Since opening several years ago Misool Eco Resort in Raja Ampat has fast become one of the world’s diving hot spots and has excelled in conserving an area widely known for its marine biodiversity – more than 1400 species of reef fish have been recorded.

From a Water Cottage

A Water Cottage View

Created and owned by a group of passionate divers, conservationists, and adventurers, their aim was to demonstrate to their local hosts, their guests, and themselves that responsible tourism can be an integral part of environmental protection and the welfare of the local community.

The 8 spacious Water Cottages are built, Balinese-style, on stilts over the lagoon, and for extra seclusion there are three deluxe villas. A walkway connects them with the restaurant and dive center.

What They Are Doing

The cottages were built from salvaged driftwood bought from the local community and milled by the resort’s own portable sawmill. Aside from compostible food waste, nothing is thrown away on the island, either in landfills or into the sea. Black and gray water is cleaned and recycled using a chemical-free waste water garden system. Packaging is minimized, and what cannot be avoided is returned to the mainland for recycling.

A Wobbegong Shark

In 2006 Misool formed a 168-square-mile No-Take Zone. Now islands, reefs, and surrounding waters are protected. The resort raised funds to buy a patrol vessel and trained locals as rangers to prevent fishing, long-lining, shark finning, turtle harvesting, or removal of any marine creatures. By 2011, the No-Take-Zone had been extended to 465 square miles, and there are two patrol vessels.

Diving on the Doorstep

The zone includes four green turtle nesting sites, fish spawning and aggregation sites, manta cleaning stations as well as islands that are home to protected species of sea eagles, cockatoos, coconut crabs, saltwater crocodiles, and mambruk birds. In addition, Misool organizes beach cleanups.

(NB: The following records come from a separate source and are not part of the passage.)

{"formula": "B20 NiSi", "case": "Si-site Sn, 25% Sn", "xc": "LDA", "density of states N(E) averaged over approximately EF ± 0.4 eV [states/eV per atom]": 0.409}
{"formula": "MoP2", "sg": "Cmc21", "case": "Ag substituting for Mo, 25% Ag", "xc": "r2SCAN", "density of states N(E) averaged over approximately EF ± 0.4 eV [states/eV per atom]": 0.306}
{"formula": "Fe11Si", "sg": "C2/m", "xc": "r2SCAN+rVV10", "density of states N(E) averaged over approximately EF ± 0.4 eV [states/eV per atom]": 0.583, "spin polarisation of the electronic states near the Fermi level [%]": -38.40, "maximum local spin moment [μB]": 2.788}
{"formula": "RhPtAg", "sg": "P4/nmm", "case": "Pt-site Ni, 25% Ni", "xc": "r2SCAN+rVV10", "density of states N(E) averaged over approximately EF ± 0.4 eV [states/eV per atom]": 0.964}
{"formula": "Ti3Ta2NbRu6", "sg": "P4mm", "xc": "optB88-vdW", "density of states N(E) averaged over approximately EF ± 0.4 eV [states/eV per atom]": 1.088}
{"formula": "In3SnBi", "sg": "C2/m", "xc": "r2SCAN", "remark": "doubtful", "density of states N(E) averaged over approximately EF ± 0.4 eV [states/eV per atom]": 0.424}
{"formula": "Mg9LaY2", "sg": "R-3m", "xc": "mBEEF", "density of states N(E) averaged over approximately EF ± 0.4 eV [states/eV per atom]": 0.806}
{"formula": "Mn5B2Ge", "sg": "Fmmm", "case": "neutral Ge vacancy, 32-atom cell", "xc": "r2SCAN", "density of states N(E) averaged over approximately EF ± 0.4 eV [states/eV per atom]": 0.501, "spin polarisation of the electronic states near the Fermi level [%]": 13.54, "net magnetic moment of the simulation cell (spin only) [μB]": 39.71, "maximum local spin moment [μB]": 2.843}
{"formula": "C11b Cr2Al", "sg": "I4/mmm", "case": "Cr-site Hf, 1 in 18", "xc": "LDA", "density of states N(E) averaged over approximately EF ± 0.4 eV [states/eV per atom]": 0.810}
{"formula": "Nb2CuC", "sg": "P63/mmc", "case": "neutral C vacancy, 32-atom cell", "xc": "OFR2", "density of states N(E) averaged over approximately EF ± 0.4 eV [states/eV per atom]": 0.678}
{"formula": "In3Te4", "sg": "R-3m", "case": "In-site Ga (site 1 of 2), 1 in 12", "xc": "HSE12", "density of states N(E) averaged over approximately EF ± 0.4 eV [states/eV per atom]": 0.165}
{"formula": "Ta2Te3", "sg": "P21/m", "xc": "optB88-vdW", "density of states N(E) averaged over approximately EF ± 0.4 eV [states/eV per atom]": 0.391}
{"formula": "Zr3Pd5", "sg": "P4/mmm", "case": "neutral antisite Zr on the Pd sublattice (site 2 of 3), 32-atom cell", "xc": "MS1", "density of states N(E) averaged over approximately EF ± 0.4 eV [states/eV per atom]": 0.651}
{"formula": "NbPd9Al2", "sg": "P4/mmm", "xc": "HISS", "density of states N(E) averaged over approximately EF ± 0.4 eV [states/eV per atom]": 0.220}
{"formula": "PtAgCu2", "sg": "R-3m", "case": "Pt-site Co, 12.5% Co", "xc": "r2SCAN", "density of states N(E) averaged over approximately EF ± 0.4 eV [states/eV per atom]": 0.391, "spin polarisation of the electronic states near the Fermi level [%]": -6.22, "maximum local spin moment [μB]": 2.091}
{"formula": "HfNiAuAl", "sg": "P-3m1", "case": "neutral Al vacancy (next to 6 Ni), 32-atom cell", "xc": "r2SCAN", "density of states N(E) averaged over approximately EF ± 0.4 eV [states/eV per atom]": 0.446}
{"formula": "Ti4Co7Ge6", "sg": "Im-3m", "case": "Ge-site Sb, 8.33% Sb", "xc": "PBEsol", "density of states N(E) averaged over approximately EF ± 0.4 eV [states/eV per atom]": 0.813}
{"formula": "La2AlSi", "sg": "Pmc21", "case": "Si-site As, 1 in 8", "xc": "r2SCAN", "density of states N(E) averaged over approximately EF ± 0.4 eV [states/eV per atom]": 0.827}
{"formula": "Zr5S8", "sg": "C2/m", "case": "neutral Zr vacancy (site 3 of 3), 26-atom cell", "xc": "r2SCAN", "density of states N(E) averaged over approximately EF ± 0.4 eV [states/eV per atom]": 0.316}
{"formula": "HfZr3CN3", "sg": "Pm-3m", "xc": "vdW-DF-C09", "density of states N(E) averaged over approximately EF ± 0.4 eV [states/eV per atom]": 0.305}
{"formula": "CoCu", "sg": "P3m1", "xc": "HSE06", "remark": "doubtful: the run may have ended in a false, metastable or unconverged electronic or spin state", "density of states N(E) averaged over approximately EF ± 0.4 eV [states/eV per atom]": 0.336, "spin polarisation of the electronic states near the Fermi level [%]": -37.23, "maximum local spin moment [μB]": 2.036}
{"formula": "W3P", "sg": "I-42m", "xc": "AM05", "density of states N(E) averaged over approximately EF ± 0.4 eV [states/eV per atom]": 0.586}
{"formula": "Ge3SiC", "sg": "C2/m", "xc": "HSE06", "density of states N(E) averaged over approximately EF ± 0.4 eV [states/eV per atom]": 0.033}
{"formula": "Hf3Se", "sg": "I-4", "xc": "PBEsol", "density of states N(E) averaged over approximately EF ± 0.4 eV [states/eV per atom]": 0.679}
{"formula": "ScPd8", "sg": "C2/m", "xc": "r2SCAN", "density of states N(E) averaged over approximately EF ± 0.4 eV [states/eV per atom]": 0.942}
{"formula": "YTiO3", "sg": "R3c", "xc": "r2SCAN", "density of states N(E) averaged over approximately EF ± 0.4 eV [states/eV per atom]": 0.286, "spin polarisation of the electronic states near the Fermi level [%]": 97.77, "frequency of the highest optical mode at Γ in the computed cell [cm^-1]": 539.2, "maximum local spin moment [μB]": 0.707, "enthalpy of mixing ΔH_mix from the R-3c end members Ti2O3 and Y2O3 [meV/atom]": 17.38, "experiment": "YTiO3 (Pnma): ordered moment = 0.753 μB (for Ti, the component along the 7.6 Å axis, at 2 K, by neutron diffraction, on a powder)"}
{"formula": "SrMg6In2", "sg": "P4/mmm", "xc": "HSE06", "density of states N(E) averaged over approximately EF ± 0.4 eV [states/eV per atom]": 0.330}
{"formula": "D022 NbPd3", "sg": "I4/mmm", "case": "Si substituting for Pd (site 2 of 2), 1 in 27", "xc": "PBEsol", "density of states N(E) averaged over approximately EF ± 0.4 eV [states/eV per atom]": 0.563}
{"formula": "BaAu3Ge", "sg": "C2/m", "case": "Au-site Zn (4-fold site), 1 in 18", "xc": "HISS", "density of states N(E) averaged over approximately EF ± 0.4 eV [states/eV per atom]": 0.343}
{"formula": "Co3Ni5Cu2", "sg": "P3m1", "case": "Ni-site Al (site 5 of 5), 20% Al", "xc": "r2SCAN", "density of states N(E) averaged over approximately EF ± 0.4 eV [states/eV per atom]": 0.844, "spin polarisation of the electronic states near the Fermi level [%]": -64.03, "maximum local spin moment [μB]": 2.022}
{"formula": "MgHfZn2", "sg": "Fm-3m", "case": "Zn-site Au, 1 in 16", "xc": "HSE06", "density of states N(E) averaged over approximately EF ± 0.4 eV [states/eV per atom]": 0.263}
{"formula": "Mg14ZrAl", "sg": "Amm2", "case": "Mg-site Ag (site 5 of 7), 1 in 28", "xc": "HSE06", "density of states N(E) averaged over approximately EF ± 0.4 eV [states/eV per atom]": 0.377}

Misool is developing a second No-Take Zone to include a nearby archipelago of significant ecological value, after it was approached by a neighboring community that saw the economic and social benefits of the zoning.  This agreement will expand Misool’s NTZ to 468 square miles, roughly twice the size of Singapore. The resort also has a reef restoration project in areas that were damaged by blast fishing.

Misool by Night

Approximately eighty percent of staff are local.  Misool provides them with English lessons and job training. In addition, it created a successful apprenticeship program in which local workers were paired with highly skilled artisans from Java and taught their craft.  It also offers its staff dive certifications and safety training, with the hope that one day its dive guides will all be drawn from the local community.

In the Kitchen at Misool

All of the rangers are local, which has empowered the community “to regain ownership and stewardship of their natural heritage. ” Misool also encourages locals to make traditional handicrafts to sell at the resort, and together with Conservation International has started a rattan-weaving project to make high-return furniture.

In Their Own Words

“We seek to provide exceptional and enriching experiences in a sustainable environment. We aim to protect and revitalize both our natural surroundings and the community in which we operate. We are committed to demonstrating that tourism can support a local economy with much more favorable terms than mining, logging, overfishing, or shark finning.”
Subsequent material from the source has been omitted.